This class of 49 locomotives was built in two batches using English Electric components. The first six locomotives were built by BR at Eastleigh works in 1962 and were numbered E6001-E6006 and classified as type JA. With the introduction of TOPS in 1968 they were to have been classified as Class 72, to differentiate from the later built units. However, instead they became Class 73/0. In the early 1970s the locomotives were renumbered 73001-73006.

Following successful trials of the initial locomotives, a production run of 43 locomotives were built by English Electric at their Vulcan Foundry between 1965 and 1967. They were initially classified as Class JB and numbered E6007-E6049. They differed slightly from the six earlier machines, most notably having an increased tractive effort as well as a higher maximum speed (90 mph as opposed to 80). Following the introduction of TOPS, they became Class 73/1 and were renumbered 73101-73142. One locomotive, E6027, had already been withdrawn following accident damage and so was not renumbered. Further changes were the use of large round Oleo buffers with a pneumatic withdrawal mechanism rather that the traditional coach style (oval) saddle buffer which relied on a pin and spring mechanism. As the JA examples came in for overhaul over the years, the saddle buffers were also replaced making visual identification of the differing machines almost impossible from a distance.

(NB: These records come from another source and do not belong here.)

Simulation summary

Compound	Space group	Case	Method	Bulk modulus [GPa]	experiment
CaCo2O4	Pmmn, orthorhombic	-	r2SCAN+U	164	-
Ti3SnV2S4	P-6m2, hexagonal	-	PBE	114	-
lithium iodide	C2/c, monoclinic	-	PBE	6	LiI (rocksalt, Fm-3m): bulk modulus 17.2 GPa (298 K, isothermal, from compiled compressibilities)
LaAu2GaGe	I4mm	-	r²SCAN	100	-
TaZnAl	Cmcm, orthorhombic	-	r²SCAN	169	-
Cr3Re2	I4/mmm, tetragonal	-	PBE	300	-
TlSnAs2	P3m1	-	r²SCAN	37	-
KBOS	Ima2, orthorhombic	-	r2SCAN+rVV10	19	-
half-Heusler HfCoBi	-	-	r²SCAN	136	-
Al3O3N	Ima2	-	r²SCAN	232	-
RuGaAl	P4/nmm, tetragonal	-	r²SCAN	183	-
BaSrS4	P4/nbm, tetragonal	-	r²SCAN	49	-
manganite (manganese(III) oxyhydroxide)	-	-	r2SCAN+rVV10	117	bulk modulus 91 GPa (powder, high-pressure X-ray diffraction to 10.1 GPa)
Zr2Fe3Si4	Cmce, orthorhombic	-	r²SCAN	149	-
MgMn(BO3)2	R-3	-	r2SCAN+U	161	-
CoPd2AuSn4	P2/m, monoclinic	-	r²SCAN	116	-
NaSbTeO6	R3	-	r²SCAN	56	-
RbMn2HTe2	P4/mmm, tetragonal	-	r2SCAN+rVV10	32	-
Na3Bi3O8	Pm	-	r²SCAN	68	-
TaFeGe	Amm2, orthorhombic	-	r²SCAN	190	-
Cs2LiVF6	I4/mmm	-	r2SCAN+rVV10	43	-
Fe2Se3S	P21, monoclinic	-	r2SCAN+rVV10	136	-
U2Os2C	P4/mmm, tetragonal	without spin polarization	r²SCAN	223	-
GdNiSn	Pnma, orthorhombic	-	r²SCAN	93	-
LiGa2Br6Cl	P21, monoclinic	-	r2SCAN+rVV10	10	-
Tm3Mg	Fm-3m, cubic	-	PBE	41	-
SrPtSi	P213	-	r²SCAN	88	-
PaFe	Cmcm	-	r²SCAN	145	-
tin triphosphide	R-3m, rhombohedral	-	r2SCAN+rVV10	52	-
Ti4VS5	P-6m2, hexagonal	-	r²SCAN	129	-
CeIrPt2	P4/mmm, tetragonal	-	r²SCAN	204	-
La2Al2I	P63/mmc	-	r²SCAN	50	-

Computed values

Na$_{2}$GaAlO$_{4}$ in Pc by DFT (PBEsol) -> mean distance between the sodium site and the 4 closest atoms 2.322 Å
Sb2S3 in R-3m by PET-OMat-S+D3(BJ) (machine-learned potential) -> B$_{0}$ 39 GPa [observed: Sb2S3 (Pnma): bulk modulus = 26.9 GPa (pressure-volume equation of state)]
Calculated properties

PBEsol predicts that Si: silicon with 3 C and 2 N added, structure 7a8fad has a net change in energy since the start of -3.77 eV.

DFT (r2SCAN) gives HfO2: monoclinic HfO2 with 2 Al added, and 2 Hf and 1 O removed, structure 608c8e a net change in energy since the start of -0.63 eV.

PBEsol gives SiC: 4H-SiC with 2 N and 1 O added, and 1 C and 1 Si removed, in charge state −1, structure 0ed1e1 a net change in energy since the start of -4.08 eV.

PBEsol predicts that Al2O3: the α-Al2O3(0001) surface with 2 F and 2 H added, structure 480935 has a net change in energy since the start of 0.62 eV.

PBEsol gives GaN: GaN with 1 C and 1 Mg added, and 2 Ga and 1 N removed, in charge state −2, structure fcbf76 a net change in energy since the start of -0.40 eV.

Computed values

- LaAsTe [Pnma]: r2SCAN+rVV10 centroid of the La-projected phonon DOS 114 1/cm, centroid of the As-projected phonon DOS 138 1/cm, centroid of the Te-projected phonon DOS 103 1/cm
- SrMg2N2 [#164]: r2SCAN meta-GGA centroid of the Sr-projected phonon DOS 137 1/cm, centroid of the Mg-projected phonon DOS 324 1/cm, centroid of the N-projected phonon DOS 411 1/cm
- Ca2BiO2(AsO4) [#36]: r2SCAN meta-GGA centroid of the Ca-projected phonon DOS 213 1/cm, centroid of the Bi-projected phonon DOS 115 1/cm, centroid of the As-projected phonon DOS 324 1/cm, centroid of the O-projected phonon DOS 418 1/cm
- Gd3NCl6 [P-1]: r2SCAN meta-GGA centroid of the Gd-projected phonon DOS 114 1/cm, centroid of the N-projected phonon DOS 484 1/cm, centroid of the Cl-projected phonon DOS 163 1/cm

From new, all members of the class were fitted with the Pullman style rubbing plate between the buffers allowing them to close couple with Southern Region electro-pneumatically controlled electric multiple units and diesel electric multiple units for push-pull train operation - the reason for retractable buffers.

The narrow box-like body allowed use all over the Southern Region network including through the narrow tunnels on the Hastings Line.